Price-book value is declining and is near the 2011 low. The valuation metric may be nearing a bottom.
Macro Environment
ISM Non-manufacturing PMI is declining; the decline in non-manufacturing PMI is considered bearish. ISM non-manufacturing PMI should stabilize in the coming months.
The pace of job growth has slowed in recent months and may stabilize at low levels.
CB consumer confidence is increasing and may decline in the coming months. The Expectation Index and the Present Situation Index both declined, according to the latest report.
European Union services PMI is declining and should increase in the coming months.
European Union manufacturing PMI is declining and should increase in the coming months. A silver lining from the current release of the report is that the pace of decline in Italian manufacturing is slowing. Additionally, the depth of the contraction in manufacturing has yet to reach the depth of the contraction from the financial crisis in 2009.
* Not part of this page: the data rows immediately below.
{"formula": "InGaZnO4", "sg": "P2/m", "case": "Al_{Zn}–O_{i} pair, Ga and Zn ordered in rows, charge 0, spin 1/2, about C1 symmetry, nucleus: In with 6 O at 2.16 to 2.23 Å, 3.44 Å from the atom with the most spin", "xc": "DD-PBE0 on HSE06 geometries", "remark": "this charge is never the stable one; the isotropic part lacks core polarization", "¹¹⁵In isotropic hyperfine constant [MHz]": 2.78, "¹¹⁵In dipolar hyperfine coupling T (A∥ = A_iso + 2T) [MHz]": 0.36}
{"formula": "gaseous As(NMe2)⁺", "case": "doublet, cation of: (dimethylamido)arsenic", "xc": "ωB97X-D3(BJ)", "Hirshfeld partial charge on arsenic [e]": 0.62, "net Hirshfeld charge on the dimethylamide ligand [e]": 0.38, "Hirshfeld ρs(As)": 0.96, "Hirshfeld spin population on the dimethylamido ligand": 0.04}
{"formula": "interstitial O in amorphous In-Zn-O with an In/Zn atomic ratio of 1/3", "case": "mean value over the sites", "xc": "DD-PBE0", "remark": "a learned potential made the glass; not checked against measurements, and a related check on crystals missed", "(2−/0) level's depth below the conduction band minimum [eV]": 0.86, "(2−/0) level relative to the valence band maximum [eV]": 1.90}
{"formula": "ClF3 on rutile-phase SnO2(110) bearing 4.7 singly coordinated OH and 4.7 bridging OH per nm²", "case": "associative (non-dissociative) adsorption at 0.78 nm⁻²", "xc": "rev-vdW-DF2//r2SCAN+rVV10", "remark": "not checked against measurements; depends on the slab's thickness; a bond of the surface opens", "energy of adsorption, negative when adsorption is favorable [eV]": -0.92}
{"formula": "monoclinic ZrO2", "case": "C_{O}–F_{O} pair, minimum-energy configuration at every charge state", "xc": "HSE06", "remark": "not checked against measurements", "relaxation volume in charge state -1 with the Fermi level at the valence band maximum [Å^3]": 6.4, "relaxation volume ΔV_rel of the -1 charge state, Fermi energy at the conduction band edge [Å^3]": 7.0, "strain derivative of the defect formation energy, dE_f/dε, for biaxial tension in the (001) plane, q = -1, EF at the VBM [meV/%]": -139, "∂E_form/∂ε for [100] uniaxial loading with free lateral relaxation, tensile strain positive, charge -1, Fermi energy at the VBM [meV/%]": -92}
{"formula": "In atom inserted into amorphous Ta2O5", "case": "in charge state +2, EF = (E_VBM + E_CBM)/2, averaged over the most favourable site per cell", "xc": "PBEsol on r2SCAN geometries", "remark": "not checked against measurements; a learned potential made the glass", "formation energy with μ_In = E(bulk In) [eV]": -0.27, "incorporation energy relative to an isolated In atom [eV]": -2.99}
{"formula": "wurtzite GaN with Zn on 8.33% of the cation sites and Hf on 8.33% of the cation sites", "case": "(0001) film at -2% biaxial strain, one quasi-random Ga40Zn4Hf4N48 cell", "xc": "r2SCAN+rVV10", "remark": "not checked against measurements", "static dielectric tensor component ε11 = ε22 at constant strain (3 ∥ c)": 9.68, "c-axis static dielectric constant, strain-clamped": 11.60}
{"formula": "Si(111) whose top-layer Si atoms each carry one Cl", "case": "etch step (*Si)3SiCl + HCl(g) → (*Si)2SiCl2 + *SiH (HCl breaking the Si-Si back bond), cell area 1.15 nm²", "xc": "rev-vdW-DF2//r2SCAN+rVV10", "remark": "not checked against measurements; other bonds change too", "energy change from the separated reactants to the product [eV]": 1.11}
{"formula": "wurtzite GaN with La on 8.33% of the cation sites", "case": "stress-free, one quasi-random Ga44La4N48 cell, single domain", "xc": "LDA", "remark": "the same calculation in r2SCAN+rVV10 missed its lab check", "piezoelectric coefficient d33 [pm/V]": 4.4, "piezoelectric coefficient d31 [pm/V]": -2.3, "piezoelectric coefficient d15 [pm/V]": -5.0, "effective piezoelectric coefficient d33,f of a clamped film along c [pm/V]": 2.92}
{"formula": "extra Ti atom on the surface of free-standing puckered monolayer GeS", "xc": "dielectric-dependent range-separated hybrid r2SCAN", "remark": "the same atoms are lower as another defect; such values missed their lab check", "(−/0) level relative to the valence band maximum [eV]": 3.00, "(−/0) level's depth below the conduction band minimum [eV]": 0.46, "vacuum-referenced (0/-1) charge transition level [eV]": -3.15}
{"formula": "wurtzite GaN", "sg": "P63mc", "case": "As on Ga's site, charge +2", "xc": "r²SCAN", "4-atom average of the N net atomic charge (Bader) at 1.8 Å from the defect center [e]": -1.52, "12-atom average of the Ga net atomic charge (Bader) at 3.2 Å from the defect center [e]": 1.62}
{"formula": "gas-phase dissociative electron attachment e⁻ + BMe(NEtMe) → B(NEtMe) + CH3⁻", "xc": "PBE0-D3(BJ)//ωB97X-D3(BJ)", "remark": "not checked against measurements", "0 K thermochemical threshold energy [eV]": 3.22}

Disclaimer: This article is not meant to establish or continue an investment advisory relationship. Before investing, readers should consult their financial adviser. Christopher Grosvenor does not know your financial situation and ability to bare risk and thus his opinions may not be suitable for all investors.
Disclosure: I have no positions in any stocks mentioned, and no plans to initiate any positions within the next 72 hours.